-- TEXT SHOWN follows --
A Prayer Book Service

At 8am this morning I read this:

the Priest standing at the north side of the Table shall say the Lord’s Prayer, with the Collect following, the people kneeling.
OUR Father, which art in heaven, Hallowed be thy Name. Thy Kingdom come. Thy will be done, in earth as it is in heaven. Give us this day our daily bread. And forgive us our trespasses, As we forgive them that trespass against us. And lead us not into temptation; But deliver us from evil. Amen. The Prayer Book Society.

I was leading the early communion service. I found myself noticing and reflecting at various points on the service. One of the main reflections, of necessity, was how the customary usage varies from place to place. And in fact how many of the changes are not signalled in the rubric (helpfully actually in red above) but simply in the heads and habiti of the congregations using it. Some of the differences are due to changes in church layouts between Cranmer’s intent and the actual willingness of congregations to enact or continue them. There is evidence, if you like, of a four-hundred year praxic negotiation between theologies, politics, custom and sensibilities. Part of the result of this is that many who promote and defend the use of the BCP are actually promoting and defending a set of usages which may be inimical to the intent and even theology of Cranmer. The irony is that in opposing liturgical development, they are defending a set of liturgical developments, de facto.

So this ‘north side’ thing: it goes back to Cranmer’s desire to remove altars (and the theology that referred to them thus and positioned them at the west end against the wall) and replace them with tables but tables set lengthways in chancels around which people would stand or kneel for the communion. This was too radical and custom reverted to a table at the west end. However the north side president remained in the rubric and in practice, the differenc being that in the original intent the president would have been standing at a long side of the table facing at least some of the congregants, when the table moved back to the west end (altarwise) then the presider now stood at a short end with the congregation entirely to his right hand side.

So, I obeyed the rubric at this point and stood at the north side (short, left hand side as the congregation looked) of the communion table. I tend to take the view that if ‘they’ want the BCP, then they should get it not the modified version. In practice I step back from this but at points I like to symbolically make the point. Most presiders would probably turn and face the congregation from the chancel step and perhaps even make some greeting before turning to say the Lord’s prayer. I think that this felt need to greet is important to note. I followed the rubric and did not do so, but it feels wierd, even wrong; there is no sense of human contact or connection which is surely and important dimension of a congregational act: the congregation needs to be (liturgically -formally or informally) acknowledged and ‘made one’ with the presider.
-- TEXT SHOWN concluded --
• [EXERCISE OBJECTIVE] In the prayer book service text, where did the writer stand to say the Lord's Prayer?
-- PROVIDED RECORDS follows --
Computed values

compound, symmetry, system, functional, remark, result
a free-standing (111) film of 3 cation layers cut from polar orthorhombic (Pca21) Hf0.5Zr0.5O2, -, "polar axis c, Hf and Zr in alternate planes, in-plane lattice relaxed, with areas as cut, bare", HSE06 on r2SCAN+rVV10 geometries, not checked against measurements; the k-mesh can miss a band edge, bulk-based EA of the positively polarized surface 1.65 eV; electron affinity from the bulk CBM at the negative polar surface 2.94 eV
H/Ge(110) at a coverage of one H on every top-layer Ge atom, -, "etch step (*Ge)(*GeH)2GeH + HF(g) + H2O(g) → (*Ge)(*GeH)2GeF + H2(g) + H2O(g) (HF replacing H, with H2O as the proton's relay), periodic slab with a lateral area of 1.36 nm²", HSE06-D3(BJ)//r2SCAN+rVV10 with a ωB97M-V cluster correction, r2SCAN+rVV10 missed its lab check on barriers, intrinsic activation barrier (referenced to the adsorbed reactants) 1.83 eV; transition-state energy relative to the separated reactants 1.21 eV; activation energy of the reverse reaction starting from the adsorbed products 1.86 eV
AlB2-type VB2, P6/mmm, "single-crystalline, (10-11) top surface, I ∥ [-12-10], specularity parameter p = 0 at all surfaces", r2SCAN + a Boltzmann size-effect model, not checked against measurements; its bulk resistivity comes from a calculation that missed its lab check, resistivity at 295 K for a film thickness of 5 nm 17.0 μΩ·cm; resistivity at 295 K for a film thickness of 10 nm 13.0 μΩ·cm; resistivity at 295 K for a film thickness of 20 nm 10.9 μΩ·cm
Si-H cleavage by H2O(l) in Si(SiH3)F2-H (cluster model for Si), -, "associative mechanism, in pure water, 3 extra water molecules treated explicitly", ωB97M-V/SMD//B3LYP-D4, this method missed its lab check, ΔG‡ component at 25 °C from the electronic energy in vacuum 28.9 kJ/mol; implicit solvation term in ΔG‡ (25 °C) -3.5 kJ/mol; zero-point energy contribution to the Gibbs free energy of activation at 25 °C -4.1 kJ/mol; thermal enthalpy component of the free energy barrier at 25 °C -1.1 kJ/mol; activation entropy term −TΔS‡ at 25 °C 44.1 kJ/mol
-- PROVIDED RECORDS concluded --
• [ANSWER SECTION] At the north side of the communion table, the short, left-hand side as the congregation looked.